If it all sounds a bit absurd — that party leaders would reject the will of more than 1 million voters and instead rely on those who gather in school cafeterias across the state at 7 p.m. on a Tuesday — that’s because it would be. It’s not impossible, however. Many of those in power at the moment on both sides of the aisle got there by appealing to the base of their party voters who participate in caucuses, not the 1.1 million unaffiliated voters who are now required to be allowed to vote in a primary.
A movement to reject Proposition 108 would be one of selfpreservation for candidates even while being a public-relations nightmare for the parties.
Patrick Davis, who helped run President-elect Donald Trump’s campaign in Colorado, said it would be disastrous for the state’s GOP to even consider opting out of Proposition 108.
“There are elements of the Never Trump movement in Colorado that were active during the Republican National Committee that are looking at being leadership in the party,” said Davis, who voted against Proposition 108 but supports the party implementing it now that it’s law.
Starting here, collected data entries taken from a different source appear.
Relaxed structures: I4/mcm V5Si3(101) on C2/m Nb6C5(11-1)

2 cells of V5Si3(101) on 3 of Nb6C5(11-1), with [1-1-1] along [112]; the film is strained by +1.2% and +0.2% in the plane and −0.4% along its normal. The learned potential PET-MAD placed the film on the substrate, for up to three pairs of terminations. DFT then relaxed up to 6 Å on each side of the interface, with the rest of the substrate held and the rest of the film rigid, and the same atoms of each slab alone.

The interface (45 C, 54 Nb, 36 Si and 60 V atoms), relaxed in r2SCAN+rVV10:
195
Lattice="3.6518 6.0354 0 -12.7635 6.0354 0 0 0 38.4" pbc="T T F"
Nb -10.839 6.594 7.516
Nb -5.367 6.594 7.516
Nb 0.105 6.594 7.516
Nb -4.459 3.585 7.563
Nb 1.013 3.585 7.563
Nb -6.279 9.621 7.563
C -2.7 2.477 7.938
C -9.073 5.474 7.929
C -3.602 5.474 7.929
C 1.87 5.474 7.929
C -9.992 8.512 7.938
C -4.52 8.512 7.938
Nb -7.313 4.371 8.694
Nb -1.842 4.371 8.694
Nb -9.133 10.406 8.694
Nb -0.989 1.333 8.774
Nb -8.28 7.369 8.774
Nb -2.809 7.369 8.774
C -5.483 3.283 9.337
C -0.011 3.283 9.337
C -11.835 6.293 9.337
C -6.363 6.293 9.337
C -0.891 6.293 9.337
C -7.303 9.319 9.337
Nb -3.681 2.151 10.037
Nb -10.973 8.187 10.037
Nb -5.501 8.187 10.037
Nb -10.104 5.2 10.051
Nb -4.632 5.2 10.051
Nb 0.84 5.2 10.051
C -1.814 1.085 10.682
C -9.106 7.12 10.682
C -3.634 7.121 10.682
Nb -6.301 3.012 11.356
Nb -0.829 3.012 11.356
Nb -12.716 6.059 11.394
Nb -7.244 6.059 11.394
Nb -1.773 6.059 11.394
Nb -8.121 9.047 11.356
C 0.9 1.902 12.046
C -6.392 7.938 12.046
C -0.92 7.938 12.046
C -5.46 4.931 12.058
C 0.012 4.932 12.058
C -7.279 10.967 12.058
Nb -9.965 6.869 12.604
Nb -4.493 6.869 12.604
Nb 0.978 6.869 12.604
Nb -3.684 3.818 12.828
Nb 1.788 3.818 12.828
Nb -5.504 9.853 12.828
C -1.825 2.733 13.403
C -2.736 5.741 13.381
C -8.193 5.755 13.367
C 2.734 5.75 13.389
C -9.095 8.786 13.373
C -3.636 8.77 13.399
Nb -0.112 1.651 14.039
Nb -6.435 4.586 13.999
Nb -0.98 4.59 13.998
Nb -7.386 7.701 14.033
Nb -1.936 7.669 14.044
Nb -8.259 10.641 13.982
C 0.91 3.573 14.736
C -6.369 9.624 14.741
C -4.576 3.527 14.754
Nb -3.565 5.44 15.431
Nb -8.992 5.487 15.387
Nb 1.918 5.484 15.428
Nb -9.968 8.57 15.449
Nb -2.719 2.469 15.48
Nb -4.507 8.567 15.5
C -0.909 1.361 16.093
C -1.871 4.318 16.099
C -7.301 4.403 16.096
C -8.179 7.447 16.072
C -2.734 7.363 16.087
C -9.11 10.442 16.067
Nb 0.041 3.296 16.634
Nb -5.457 3.255 16.68
Nb -7.216 9.394 16.677
Nb -11.839 6.305 16.835
Nb -6.368 6.388 16.762
Nb -0.961 6.187 16.906
C -9.995 5.24 17.432
C -4.56 5.195 17.369
C -10.892 8.283 17.361
C -3.785 2.058 17.543
C 0.911 5.208 17.519
C -5.451 8.305 17.524
Nb -9.103 7.103 17.993
Nb -3.666 7.074 18.029
Nb -10.065 10.217 18.049
Nb -1.859 1.092 18.053
Nb -2.904 3.981 18.085
Nb -8.272 4.217 18.096
C -7.151 6.264 18.636
C -1.784 5.738 18.8
C -12.529 6.114 18.771
V 1.017 2.14 19.104
V -5.453 5.301 19.15
V -1.196 7.486 19.356
V -6.187 7.954 19.46
V 0.215 5.002 19.58
V -7.923 10.084 19.588
Si -1.082 2.913 20.002
Si -11.029 6.28 20.238
V -3.363 9.308 20.246
Si -4.554 3.515 20.326
Si -7.512 5.761 20.386
V 2.866 6.355 20.421
V -2.594 4.987 20.518
V -9.123 7.889 20.578
Si -3.988 7.006 20.655
Si -10.36 9.965 20.657
V -2.95 1.765 21.039
V -9.468 4.606 21.061
V 0.894 2.256 21.7
V -5.437 5.36 21.767
Si -0.911 6.196 21.955
Si -7.397 9.089 21.963
V -2.143 8.37 22.222
V 1.242 5.194 22.337
V -5.155 8.25 22.319
V -8.592 11.335 22.288
Si -3.694 3.718 22.418
Si -10.156 6.637 22.408
V -1.201 3.759 22.497
V -7.633 6.714 22.584
Si -7.388 4.204 22.717
Si -1.018 1.2 22.822
V -3.202 6.068 23.107
V -9.652 9.017 23.104
V -3.242 1.655 23.732
V -9.608 4.619 23.731
Si 0.891 3.436 24.095
Si -5.463 6.491 24.121
V -5.225 3.982 24.376
V -11.625 6.984 24.39
V -4.109 8.527 24.449
Si -2.719 4.008 24.476
V 2.256 5.466 24.474
Si -9.14 6.997 24.485
V -0.628 5.359 24.568
V -7.036 8.374 24.571
Si -1.812 7.566 24.821
Si -8.194 10.584 24.821
V -1.026 2.292 25.206
V -7.408 5.31 25.206
V -3.436 5.995 25.828
V -9.818 9.013 25.828
Si 1.006 6.761 26.218
Si -5.376 9.779 26.218
V -3.834 2.928 26.432
V -10.215 5.946 26.432
Si -1.711 4.288 26.543
V 3.293 5.824 26.548
Si -8.092 7.306 26.543
V -3.089 8.842 26.548
V 0.789 4.316 26.646
V -5.593 7.333 26.646
Si 1.021 1.84 26.921
Si -5.361 4.857 26.921
V -1.252 6.651 27.254
V -7.633 9.669 27.254
V -1.219 2.263 27.924
V -7.601 5.28 27.924
Si -3.506 7.045 28.228
Si -9.887 10.063 28.228
V -3.204 4.555 28.488
V -9.585 7.572 28.488
Si -0.678 4.623 28.636
Si -7.06 7.641 28.636
V -5.731 3.093 28.677
V 1.398 5.951 28.744
V -12.112 6.111 28.677
V -4.984 8.969 28.744
Si -3.486 2.105 28.919
Si -9.868 5.122 28.919
V 0.963 2.902 29.459
V -5.418 5.92 29.459
V -1.533 6.602 29.915
V -7.915 9.62 29.915
Si -0.726 1.303 30.35
Si -7.107 4.32 30.35
V -1.897 3.548 30.402
V -8.279 6.566 30.402
V 2.761 4.837 30.634
V -3.621 7.855 30.634
V -4.772 3.362 30.666
V -11.154 6.38 30.666
Si 0.23 4.931 30.812
Si -6.152 7.949 30.812
Si -3.434 5.381 30.93
Si -9.816 8.399 30.93

The strained slab of I4/mcm V5Si3(101) alone (36 Si and 60 V atoms), relaxed in r2SCAN+rVV10:
96
Lattice="3.6518 6.0354 0 -12.7635 6.0354 0 0 0 25.6" pbc="T T F"
V 1.18 2.537 6.987
V -5.202 5.554 6.987
V -1.415 6.931 7.508
V -7.796 9.948 7.507
Si -1.125 2.863 7.645
Si -7.507 5.881 7.645
Si -4.642 3.339 7.704
Si -11.024 6.356 7.704
V -0.762 0.436 8.029
V -7.143 3.454 8.029
V 0.182 4.938 7.979
V -6.2 7.955 7.979
V -2.586 4.782 8.261
Si -3.765 7.011 8.323
V -8.968 7.799 8.261
Si -10.146 10.028 8.323
V -3.024 1.659 8.748
V -9.406 4.677 8.747
V 0.972 2.337 9.286
V -5.41 5.354 9.286
Si -0.945 6.146 9.846
Si -7.328 9.164 9.846
V -2.148 8.369 9.879
V -8.53 11.387 9.88
Si -3.749 3.653 10.043
V 1.31 5.197 10.033
Si -10.13 6.671 10.043
V -5.072 8.215 10.033
V -1.229 3.711 10.2
V -7.611 6.729 10.2
Si -0.955 1.216 10.462
Si -7.337 4.234 10.462
V -3.231 6.024 10.797
V -9.613 9.042 10.797
V -3.187 1.637 11.447
V -9.569 4.654 11.447
Si 0.926 3.443 11.785
Si -5.456 6.461 11.785
V -5.204 3.973 12.074
Si -2.713 3.995 12.148
V -11.585 6.991 12.074
Si -9.095 7.013 12.148
V 2.308 5.489 12.165
V -4.074 8.507 12.165
V -0.597 5.36 12.287
V -6.978 8.378 12.287
Si -1.782 7.563 12.503
Si -8.164 10.581 12.503
V -0.996 2.289 12.887
V -7.378 5.307 12.887
V -3.406 5.992 13.51
V -9.788 9.01 13.51
Si 1.036 6.758 13.9
Si -5.346 9.776 13.9
V -3.804 2.925 14.114
V -10.186 5.943 14.114
Si -1.681 4.285 14.225
V 3.323 5.821 14.23
Si -8.063 7.303 14.225
V -3.059 8.839 14.23
V 0.819 4.312 14.328
V -5.563 7.33 14.328
Si 1.051 1.837 14.603
Si -5.331 4.854 14.603
V -1.222 6.648 14.936
V -7.603 9.666 14.936
V -1.189 2.26 15.606
V -7.571 5.277 15.606
Si -3.476 7.042 15.91
Si -9.857 10.06 15.91
V -3.174 4.552 16.17
V -9.556 7.569 16.17
Si -0.648 4.62 16.318
Si -7.03 7.638 16.318
V -5.701 3.09 16.359
V 1.427 5.948 16.426
V -12.082 6.108 16.359
V -4.954 8.966 16.426
Si -3.456 2.102 16.601
Si -9.838 5.12 16.601
V 0.993 2.899 17.141
V -5.389 5.917 17.141
V -1.504 6.599 17.597
V -7.885 9.617 17.597
Si -0.696 1.3 18.032
Si -7.077 4.317 18.032
V -1.867 3.545 18.084
V -8.249 6.563 18.084
V -4.742 3.359 18.348
V 2.791 4.834 18.316
V -11.124 6.377 18.348
V -3.591 7.852 18.316
Si 0.26 4.928 18.494
Si -6.122 7.946 18.494
Si -3.404 5.378 18.612
Si -9.786 8.396 18.612

The interface (45 C, 54 Nb, 36 Si and 60 V atoms), relaxed in r2SCAN+rVV10:
195
Lattice="3.6518 6.0354 0 -12.7635 6.0354 0 0 0 38.4" pbc="T T F"
C -6.12 4.699 7.215
C -0.649 4.699 7.215
C -7.94 10.735 7.215
Nb -10.825 6.507 7.919
Nb -5.353 6.507 7.919
Nb 0.119 6.507 7.919
Nb -4.469 3.648 7.963
Nb 1.002 3.648 7.963
Nb -6.289 9.684 7.963
C -2.687 2.436 8.365
C -9.081 5.488 8.445
C -3.61 5.487 8.445
C 1.862 5.488 8.445
C -9.978 8.472 8.365
C -4.506 8.472 8.365
Nb -7.204 4.37 8.897
Nb -1.732 4.37 8.897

If that movement is afoot, the question of who leads the Republican Party in February’s reorganization meetings will become crucial.
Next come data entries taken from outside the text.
Mo 10.885 0.088 11.738
Mo 4.47 2.68 11.739
Mo 9.969 2.68 11.738
Mo 3.554 5.272 11.738
Mo 9.052 5.272 11.738
Mo 2.638 7.864 11.738
Mo 8.136 7.864 11.738
Mo 1.844 2.564 11.807
Mo 7.343 2.564 11.807
Mo 0.928 5.156 11.807
Mo 6.426 5.156 11.807
Mo 0.011 7.748 11.807
Mo 5.51 7.748 11.807
Mo -0.905 10.34 11.807
Mo 4.593 10.34 11.807
O 1.324 0.92 12.941
O 6.822 0.92 12.941
O 0.407 3.512 12.941
O 5.906 3.512 12.942
O -0.509 6.104 12.941
O 4.989 6.104 12.941
O -1.425 8.696 12.941
O 4.073 8.696 12.941
H 8.694 3.022 16.331
H 7.87 5.317 16.287
Si 8.246 4.173 17.173
H 7.062 3.764 17.987
H 9.357 4.59 18.079

A slab (H4Mo64O8Si), relaxed in rev-vdW-DF2 with the first 32 atoms held:
77
Lattice="10.9054 0 0 -3.6351 10.2817 0 0 0 25.0325" pbc="T T F"
Mo 0.909 1.286 5.006
Mo 3.635 1.286 5.006
Mo 6.361 1.286 5.006
Mo 9.088 1.286 5.006
Mo 0 3.856 5.006
Mo 2.727 3.856 5.006
Mo 5.453 3.856 5.006
Mo 8.179 3.856 5.006
Mo -0.909 6.426 5.006
Mo 1.817 6.426 5.006
Mo 4.544 6.426 5.006
Mo 7.27 6.426 5.006
Mo -1.817 8.997 5.006
Mo 0.909 8.997 5.006
Mo 3.635 8.997 5.006
Mo 6.361 8.997 5.006
Mo 0 0 7.232
Mo 2.727 0 7.232
Mo 5.453 0 7.232
Mo 8.179 0 7.232
Mo -0.909 2.57 7.232
Mo 1.817 2.57 7.232
Mo 4.544 2.57 7.232
Mo 7.27 2.57 7.232
Mo -1.817 5.141 7.232
Mo 0.909 5.141 7.232
Mo 3.635 5.141 7.232
Mo 6.361 5.141 7.232
Mo -2.727 7.711 7.232
Mo 0 7.711 7.232
Mo 2.727 7.711 7.232
Mo 5.453 7.711 7.232
Mo 3.612 1.301 9.444
Mo 9.064 1.303 9.434
Mo 2.71 3.87 9.445
Mo 8.16 3.876 9.447
Mo 1.798 6.442 9.425
Mo 7.249 6.443 9.446
Mo 0.893 9.012 9.441
Mo 6.35 9.019 9.445
Mo 0.905 1.294 9.495
Mo 6.353 1.293 9.494
Mo -0.005 3.861 9.497
Mo 5.447 3.868 9.501
Mo -0.914 6.434 9.494
Mo 4.54 6.43 9.482
Mo -1.82 8.999 9.501
Mo 3.628 9.004 9.488
Mo 5.328 0.094 11.649
Mo 10.775 0.123 11.647
Mo 3.504 5.27 11.608
Mo 2.63 7.798 11.639
Mo 1.82 2.526 11.712
Mo 7.275 2.558 11.705
Mo 9.887 2.642 11.65
Mo 4.431 2.651 11.651
Mo 0.94 5.109 11.706
Mo 6.373 5.122 11.719
Mo 8.964 5.249 11.655
Mo 0.011 7.686 11.694
Mo 5.422 7.686 11.696
Mo 8.084 7.767 11.67
Mo -0.899 10.248 11.706
Mo 4.532 10.268 11.695
O 6.763 0.93 12.831
O 0.392 3.48 12.834
O 5.85 3.485 12.842
O -0.483 6.042 12.832
O -1.374 8.61 12.845
H 6.818 8.626 12.777
O 1.337 0.909 12.853
O 4.041 8.64 12.852
O 4.994 6.006 13.087
Si 4.933 6.052 14.786
H 6.19 6.707 15.24
H 3.732 6.843 15.163
H 4.826 4.653 15.272

A slab (H4Mo64O8Si), relaxed in vdW-DF2 with the first 32 atoms held:
77
Lattice="11.1831 0 0 -3.7277 10.5435 0 0 0 25.67" pbc="T T F"
Mo 0.932 1.318 5.134
Mo 3.727 1.318 5.134
Mo 6.523 1.318 5.134
Mo 9.319 1.318 5.134
Mo 0 3.954 5.134
Mo 2.796 3.954 5.134
Mo 5.592 3.954 5.134
Mo 8.387 3.954 5.134
Mo -0.932 6.59 5.134
Mo 1.864 6.59 5.134
Mo 4.66 6.59 5.134
Mo 7.456 6.59 5.134
Mo -1.864 9.226 5.134
Mo 0.932 9.226 5.134
Mo 3.727 9.226 5.134
Mo 6.523 9.226 5.134
Mo 0 0 7.417
Mo 2.796 0 7.417
Mo 5.592 0 7.417
Mo 8.387 0 7.417
Mo -0.932 2.636 7.417
Mo 1.864 2.636 7.417
Mo 4.66 2.636 7.417
Mo 7.456 2.636 7.417
Mo -1.864 5.272 7.417
Mo 0.932 5.272 7.417
Mo 3.727 5.272 7.417
Mo 6.523 5.272 7.417
Mo -2.796 7.907 7.417
Mo 0 7.907 7.417
Mo 2.796 7.907 7.417
Mo 5.592 7.907 7.417
Mo 0.93 1.327 9.741
Mo 3.703 1.336 9.685
Mo 6.519 1.327 9.736
Mo 9.292 1.335 9.671
Mo -0.002 3.957 9.739
Mo 2.781 3.97 9.688
Mo 5.589 3.966 9.745
Mo 8.371 3.976 9.691
Mo -0.934 6.599 9.735
Mo 1.843 6.607 9.663
Mo 4.659 6.593 9.731
Mo 7.432 6.609 9.686
Mo -1.863 9.229 9.746
Mo 0.918 9.242 9.683
Mo 3.724 9.232 9.731
Mo 6.514 9.249 9.69
Mo 5.447 0.096 11.946
Mo 11.027 0.134 11.943
Mo 3.573 5.409 11.908
Mo 2.691 7.987 11.935
Mo 1.893 2.578 12.018
Mo 7.481 2.612 12.007
Mo 4.53 2.711 11.95
Mo 10.132 2.688 11.95
Mo 0.982 5.224 12.007
Mo 6.546 5.241 12.024
Mo 9.172 5.399 11.951
Mo 0.03 7.869 11.991
Mo 5.582 7.871 12.006
Mo 8.279 7.942 11.974
Mo -0.903 10.493 12.01
Mo 4.66 10.519 11.993
O 1.375 0.92 13.149
O 6.934 0.943 13.127
O 0.393 3.553 13.128
O 5.996 3.559 13.14
O -0.489 6.18 13.128
O -1.41 8.814 13.141
H 7.005 8.776 13.11
O 4.141 8.851 13.149
O 5.118 6.14 13.432
Si 5.073 6.151 15.139
H 3.977 7.049 15.55
H 4.821 4.773 15.6
H 6.382 6.649 15.609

On the Republican side, two of the candidates mulling a run for state party chair are support open primaries even though they opposed the ballot initiative.
Current GOP Chair Steve House said that “both the Republican and Democratic parties in this state are losing market share … we have to retool how we get voters to join with us.”
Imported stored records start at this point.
Hf 6.15 11.345 15.046
F 6.09 1.171 15.1
Hf 7.138 5.633 15.112
F -1.613 7.534 15.073
Hf -0.618 11.789 15.085
F 7.026 3.545 15.774
F 4.427 10.594 16.014
F 0.753 0.093 16.058
F -0.244 4.381 16.107
F 8.422 0.795 16.165
F 6.798 9.738 16.199
F -1.129 9.978 16.152
F 1.05 11.302 16.225
F 2.895 1.401 16.251
F 8.827 5.158 16.305
F 5.655 5.583 16.305
F 0.652 6.739 16.329
F 7.54 7.279 16.345
F 7.58 12.075 16.347
F 2.305 4.234 16.544
Hf 6.915 1.928 16.948
F 4.968 2.625 16.953
Hf 10.433 4.037 16.988
Hf -1.005 8.089 16.987
F 3.546 8.389 16.957
Hf 2.653 10.067 16.961
F 11.357 2.206 17.072
F 9.495 8.506 17.21
F 10.869 6.114 17.298
F 0.856 8.985 17.301
F 6.262 0.024 17.428
F 8.776 2.878 17.475
Hf 12.196 0.39 17.821
Hf 3.129 2.71 17.915
Hf 7.405 8.662 17.884
F 1.178 2.049 17.984
F 5.873 7.266 18.223
F 8.298 10.596 18.17
F 4.188 4.571 18.334
H 1.565 5.405 18.637
F -1.888 11.665 18.595
F 3.849 1.204 18.824
F 6.753 2.183 18.832
O 5.894 9.715 18.848
H 9 0.125 18.93
F 10.79 4.032 18.852
F -1.054 8.154 18.887
O 2.609 10.067 18.972
O 3.345 7.143 19.23
H 0.208 6.312 19.367
F 11.375 0.935 19.464
C 1.247 6.01 19.481
O 7.189 5.691 19.565
H 9.706 6.215 19.552
C 2.148 7.197 19.624
F 8.202 8.306 19.57
H 4.287 11.876 19.624
Hf 5.065 5.93 19.653
O 2.616 3.329 19.823
H 0.221 11.059 19.822
C 5.365 11.806 19.795
C 1.802 9.662 19.917
C 5.716 10.361 19.933
C 1.576 8.346 20.228
C 8.022 5.203 20.413
H 1.314 5.388 20.375
H 2.118 0.857 20.482
C 9.355 5.861 20.517
C 0.979 10.735 20.545
O 5.467 4.061 20.57
H 8.746 0.274 20.68
H 0.61 1.69 20.759
H 0.683 8.162 20.812
H 1.599 11.608 20.752
O 5.682 7.45 20.906
H 5.866 1.517 20.996
C 2.317 2.913 20.991
H 10.094 5.204 20.968
C 1.638 1.595 21.124
H 9.228 6.757 21.133
C 6.456 3.52 21.169
C 7.711 4.117 21.233
O 3.654 5.589 21.214
C 5.821 9.809 21.219
H 0.48 10.392 21.449
C 5.897 8.475 21.627
C 6.177 2.194 21.795
H 8.494 3.662 21.821
H 5.857 10.533 22.022
C 2.583 3.678 22.135
H 1.613 1.247 22.155
C 3.246 4.91 22.203
H 7.047 1.785 22.305
H 5.34 2.284 22.492
H 2.267 3.251 23.077
H 6.965 7.399 23.11
C 6.211 8.187 23.068
C 3.505 5.51 23.556
H 3.167 6.548 23.558
H 5.315 7.805 23.562
H 6.565 9.066 23.601
H 4.586 5.522 23.725
H 3.024 4.962 24.363

A slab (C20F124H28Hf32O8), relaxed in r2SCAN+rVV10 with the first 54 atoms held:
212
Lattice="12.5099 0 0 -3.1301 12.1119 0 0 0 32.5" pbc="T T F"
F 6.862 3.337 6
F -0.847 4.198 6.009
F -0.958 9.393 6
F 3.844 10.254 6.009
F 12.185 1.041 6.611
F 3.534 3.062 6.595
F 4.365 7.097 6.611
F 8.224 9.118 6.595
F 9.27 5.714 6.898
F 1.45 11.769 6.898
F 7.005 0.626 7.086
F -0.815 6.682 7.086
F 9.272 3.13 7.294
F 1.452 9.186 7.294
Hf 7.364 2.529 7.61
Hf 10.753 4.718 7.566
Hf -0.456 8.585 7.61
Hf 2.933 10.774 7.566
F 1.586 2.205 8.095
F 6.276 8.261 8.095
F 4.196 5.037 8.199
F 8.885 11.093 8.199
F 5.468 2.561 8.308
F 10.158 8.617 8.308
F 11.482 2.902 8.389
F 3.661 8.958 8.389
Hf -0.117 1.059 8.47
Hf 3.429 3.119 8.461
Hf 4.573 7.115 8.47
Hf 8.118 9.175 8.461
F 7.421 4.031 8.985
F -0.319 5.206 9.028
F -0.399 10.087 8.985
F 4.371 11.262 9.028
F 1.973 4.347 9.243
F 6.662 10.404 9.243
F 10.512 0.708 9.254
F 3.602 1.217 9.28
F 8.157 1.512 9.276
F 6.129 6.044 9.302
F 2.691 6.764 9.254
F 8.292 7.274 9.28
F 0.337 7.568 9.277
F -1.691 12.1 9.302
F 9.638 5.04 9.384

Jeff Hays, El Paso County Republican Party Chair, said the party needs to “reach out to those unaffiliated voters in a very strategic way. We really need to build relationships with them through the primaries.”
Organized opposition to open primaries hasn’t materialized yet on the Democrat’s side.
Colorado Democratic Chairman Rick Palacio announced in November he wouldn’t seek reelection. Former state Sen. Morgan Carroll is being called a possible candidate in the race and like Hays and House she has said she opposes Proposition 108.
This debate doesn’t impact Proposition 107, which independently created a presidential preference primary open to unaffiliated voters, but it impacts primary elections for every other candidate in the state.
It’ll be a critical decision for the central committees next year as they decide what to do with the will of the voters and who to elect to navigate these tough times for our major parties.